→ **Task to complete**
All of the material must be duplicated exactly, line by line.

→ **Data section**
########################################
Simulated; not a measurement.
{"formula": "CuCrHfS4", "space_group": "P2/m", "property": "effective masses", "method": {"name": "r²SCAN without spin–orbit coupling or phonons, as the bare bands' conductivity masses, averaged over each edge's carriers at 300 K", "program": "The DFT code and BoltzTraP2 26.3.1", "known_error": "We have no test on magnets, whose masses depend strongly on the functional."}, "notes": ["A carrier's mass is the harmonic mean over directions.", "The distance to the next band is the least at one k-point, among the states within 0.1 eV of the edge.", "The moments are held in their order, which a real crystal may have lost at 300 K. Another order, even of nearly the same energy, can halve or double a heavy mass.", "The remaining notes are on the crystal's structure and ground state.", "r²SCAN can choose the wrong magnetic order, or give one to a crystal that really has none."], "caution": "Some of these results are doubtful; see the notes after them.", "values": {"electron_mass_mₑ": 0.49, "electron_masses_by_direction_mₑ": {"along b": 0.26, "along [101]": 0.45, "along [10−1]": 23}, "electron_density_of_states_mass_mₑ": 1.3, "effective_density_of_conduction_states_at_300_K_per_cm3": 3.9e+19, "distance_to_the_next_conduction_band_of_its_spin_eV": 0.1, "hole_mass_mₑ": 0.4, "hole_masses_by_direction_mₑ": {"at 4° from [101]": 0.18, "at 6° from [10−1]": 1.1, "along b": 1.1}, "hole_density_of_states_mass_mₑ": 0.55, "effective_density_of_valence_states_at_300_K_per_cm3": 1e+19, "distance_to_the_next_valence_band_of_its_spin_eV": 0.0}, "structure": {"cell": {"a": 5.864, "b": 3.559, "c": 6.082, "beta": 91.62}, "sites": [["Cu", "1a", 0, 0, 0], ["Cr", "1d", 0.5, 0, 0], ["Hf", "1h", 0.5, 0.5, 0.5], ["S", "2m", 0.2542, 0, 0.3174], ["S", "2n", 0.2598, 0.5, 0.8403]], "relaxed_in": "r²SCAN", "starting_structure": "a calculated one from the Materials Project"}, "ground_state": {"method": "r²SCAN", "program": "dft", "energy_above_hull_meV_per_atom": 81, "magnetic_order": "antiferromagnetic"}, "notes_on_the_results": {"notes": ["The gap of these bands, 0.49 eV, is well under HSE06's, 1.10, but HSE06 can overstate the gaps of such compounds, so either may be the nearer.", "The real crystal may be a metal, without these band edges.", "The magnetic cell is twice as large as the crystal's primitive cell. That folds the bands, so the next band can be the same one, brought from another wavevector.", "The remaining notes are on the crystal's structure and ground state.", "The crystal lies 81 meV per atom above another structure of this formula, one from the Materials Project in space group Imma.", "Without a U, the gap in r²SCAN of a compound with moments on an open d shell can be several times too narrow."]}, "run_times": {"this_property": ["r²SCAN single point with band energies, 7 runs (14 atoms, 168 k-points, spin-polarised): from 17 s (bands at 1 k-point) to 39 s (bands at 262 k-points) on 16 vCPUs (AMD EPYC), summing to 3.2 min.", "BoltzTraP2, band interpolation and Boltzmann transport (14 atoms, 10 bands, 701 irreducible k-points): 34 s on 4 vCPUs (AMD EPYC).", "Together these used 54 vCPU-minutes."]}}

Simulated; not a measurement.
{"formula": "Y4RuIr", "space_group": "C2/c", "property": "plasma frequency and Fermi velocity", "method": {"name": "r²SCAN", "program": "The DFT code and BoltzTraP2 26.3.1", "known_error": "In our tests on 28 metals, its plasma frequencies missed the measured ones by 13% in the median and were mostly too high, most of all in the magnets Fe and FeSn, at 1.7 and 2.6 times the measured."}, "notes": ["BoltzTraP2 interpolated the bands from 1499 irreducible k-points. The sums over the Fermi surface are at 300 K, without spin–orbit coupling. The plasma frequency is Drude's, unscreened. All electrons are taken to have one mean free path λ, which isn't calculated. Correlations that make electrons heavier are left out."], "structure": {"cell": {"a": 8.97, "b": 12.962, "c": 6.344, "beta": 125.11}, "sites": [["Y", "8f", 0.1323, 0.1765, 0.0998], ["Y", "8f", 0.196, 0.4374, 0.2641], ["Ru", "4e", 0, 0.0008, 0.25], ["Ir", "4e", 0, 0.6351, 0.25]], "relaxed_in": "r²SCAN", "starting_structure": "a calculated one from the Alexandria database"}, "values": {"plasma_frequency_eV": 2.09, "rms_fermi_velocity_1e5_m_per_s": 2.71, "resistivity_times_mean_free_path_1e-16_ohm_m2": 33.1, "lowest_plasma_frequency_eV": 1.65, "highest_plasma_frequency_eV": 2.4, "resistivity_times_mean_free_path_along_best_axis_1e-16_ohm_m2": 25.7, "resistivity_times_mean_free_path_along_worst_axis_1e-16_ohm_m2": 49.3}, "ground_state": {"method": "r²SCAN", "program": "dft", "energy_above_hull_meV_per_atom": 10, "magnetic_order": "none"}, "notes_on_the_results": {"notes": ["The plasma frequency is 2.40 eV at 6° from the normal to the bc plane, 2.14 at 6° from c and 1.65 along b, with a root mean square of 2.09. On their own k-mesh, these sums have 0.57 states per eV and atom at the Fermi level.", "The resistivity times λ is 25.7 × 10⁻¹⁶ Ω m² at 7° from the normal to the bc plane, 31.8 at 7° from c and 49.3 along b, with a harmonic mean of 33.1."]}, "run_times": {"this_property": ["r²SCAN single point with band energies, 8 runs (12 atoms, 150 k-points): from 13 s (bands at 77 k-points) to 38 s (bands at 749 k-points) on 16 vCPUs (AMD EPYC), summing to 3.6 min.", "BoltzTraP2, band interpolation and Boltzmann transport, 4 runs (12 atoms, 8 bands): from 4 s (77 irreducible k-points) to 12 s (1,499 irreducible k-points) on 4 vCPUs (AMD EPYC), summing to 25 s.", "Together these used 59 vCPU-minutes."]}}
########################################
→ **Result for this task**
Simulated; not a measurement.
{"formula": "CuCrHfS4", "space_group": "P2/m", "property": "effective masses", "method": {"name": "r²SCAN without spin–orbit coupling or phonons, as the bare bands' conductivity masses, averaged over each edge's carriers at 300 K", "program": "The DFT code and BoltzTraP2 26.3.1", "known_error": "We have no test on magnets, whose masses depend strongly on the functional."}, "notes": ["A carrier's mass is the harmonic mean over directions.", "The distance to the next band is the least at one k-point, among the states within 0.1 eV of the edge.", "The moments are held in their order, which a real crystal may have lost at 300 K. Another order, even of nearly the same energy, can halve or double a heavy mass.", "The remaining notes are on the crystal's structure and ground state.", "r²SCAN can choose the wrong magnetic order, or give one to a crystal that really has none."], "caution": "Some of these results are doubtful; see the notes after them.", "values": {"electron_mass_mₑ": 0.49, "electron_masses_by_direction_mₑ": {"along b": 0.26, "along [101]": 0.45, "along [10−1]": 23}, "electron_density_of_states_mass_mₑ": 1.3, "effective_density_of_conduction_states_at_300_K_per_cm3": 3.9e+19, "distance_to_the_next_conduction_band_of_its_spin_eV": 0.1, "hole_mass_mₑ": 0.4, "hole_masses_by_direction_mₑ": {"at 4° from [101]": 0.18, "at 6° from [10−1]": 1.1, "along b": 1.1}, "hole_density_of_states_mass_mₑ": 0.55, "effective_density_of_valence_states_at_300_K_per_cm3": 1e+19, "distance_to_the_next_valence_band_of_its_spin_eV": 0.0}, "structure": {"cell": {"a": 5.864, "b": 3.559, "c": 6.082, "beta": 91.62}, "sites": [["Cu", "1a", 0, 0, 0], ["Cr", "1d", 0.5, 0, 0], ["Hf", "1h", 0.5, 0.5, 0.5], ["S", "2m", 0.2542, 0, 0.3174], ["S", "2n", 0.2598, 0.5, 0.8403]], "relaxed_in": "r²SCAN", "starting_structure": "a calculated one from the Materials Project"}, "ground_state": {"method": "r²SCAN", "program": "dft", "energy_above_hull_meV_per_atom": 81, "magnetic_order": "antiferromagnetic"}, "notes_on_the_results": {"notes": ["The gap of these bands, 0.49 eV, is well under HSE06's, 1.10, but HSE06 can overstate the gaps of such compounds, so either may be the nearer.", "The real crystal may be a metal, without these band edges.", "The magnetic cell is twice as large as the crystal's primitive cell. That folds the bands, so the next band can be the same one, brought from another wavevector.", "The remaining notes are on the crystal's structure and ground state.", "The crystal lies 81 meV per atom above another structure of this formula, one from the Materials Project in space group Imma.", "Without a U, the gap in r²SCAN of a compound with moments on an open d shell can be several times too narrow."]}, "run_times": {"this_property": ["r²SCAN single point with band energies, 7 runs (14 atoms, 168 k-points, spin-polarised): from 17 s (bands at 1 k-point) to 39 s (bands at 262 k-points) on 16 vCPUs (AMD EPYC), summing to 3.2 min.", "BoltzTraP2, band interpolation and Boltzmann transport (14 atoms, 10 bands, 701 irreducible k-points): 34 s on 4 vCPUs (AMD EPYC).", "Together these used 54 vCPU-minutes."]}}

Simulated; not a measurement.
{"formula": "Y4RuIr", "space_group": "C2/c", "property": "plasma frequency and Fermi velocity", "method": {"name": "r²SCAN", "program": "The DFT code and BoltzTraP2 26.3.1", "known_error": "In our tests on 28 metals, its plasma frequencies missed the measured ones by 13% in the median and were mostly too high, most of all in the magnets Fe and FeSn, at 1.7 and 2.6 times the measured."}, "notes": ["BoltzTraP2 interpolated the bands from 1499 irreducible k-points. The sums over the Fermi surface are at 300 K, without spin–orbit coupling. The plasma frequency is Drude's, unscreened. All electrons are taken to have one mean free path λ, which isn't calculated. Correlations that make electrons heavier are left out."], "structure": {"cell": {"a": 8.97, "b": 12.962, "c": 6.344, "beta": 125.11}, "sites": [["Y", "8f", 0.1323, 0.1765, 0.0998], ["Y", "8f", 0.196, 0.4374, 0.2641], ["Ru", "4e", 0, 0.0008, 0.25], ["Ir", "4e", 0, 0.6351, 0.25]], "relaxed_in": "r²SCAN", "starting_structure": "a calculated one from the Alexandria database"}, "values": {"plasma_frequency_eV": 2.09, "rms_fermi_velocity_1e5_m_per_s": 2.71, "resistivity_times_mean_free_path_1e-16_ohm_m2": 33.1, "lowest_plasma_frequency_eV": 1.65, "highest_plasma_frequency_eV": 2.4, "resistivity_times_mean_free_path_along_best_axis_1e-16_ohm_m2": 25.7, "resistivity_times_mean_free_path_along_worst_axis_1e-16_ohm_m2": 49.3}, "ground_state": {"method": "r²SCAN", "program": "dft", "energy_above_hull_meV_per_atom": 10, "magnetic_order": "none"}, "notes_on_the_results": {"notes": ["The plasma frequency is 2.40 eV at 6° from the normal to the bc plane, 2.14 at 6° from c and 1.65 along b, with a root mean square of 2.09. On their own k-mesh, these sums have 0.57 states per eV and atom at the Fermi level.", "The resistivity times λ is 25.7 × 10⁻¹⁶ Ω m² at 7° from the normal to the bc plane, 31.8 at 7° from c and 49.3 along b, with a harmonic mean of 33.1."]}, "run_times": {"this_property": ["r²SCAN single point with band energies, 8 runs (12 atoms, 150 k-points): from 13 s (bands at 77 k-points) to 38 s (bands at 749 k-points) on 16 vCPUs (AMD EPYC), summing to 3.6 min.", "BoltzTraP2, band interpolation and Boltzmann transport, 4 runs (12 atoms, 8 bands): from 4 s (77 irreducible k-points) to 12 s (1,499 irreducible k-points) on 4 vCPUs (AMD EPYC), summing to 25 s.", "Together these used 59 vCPU-minutes."]}}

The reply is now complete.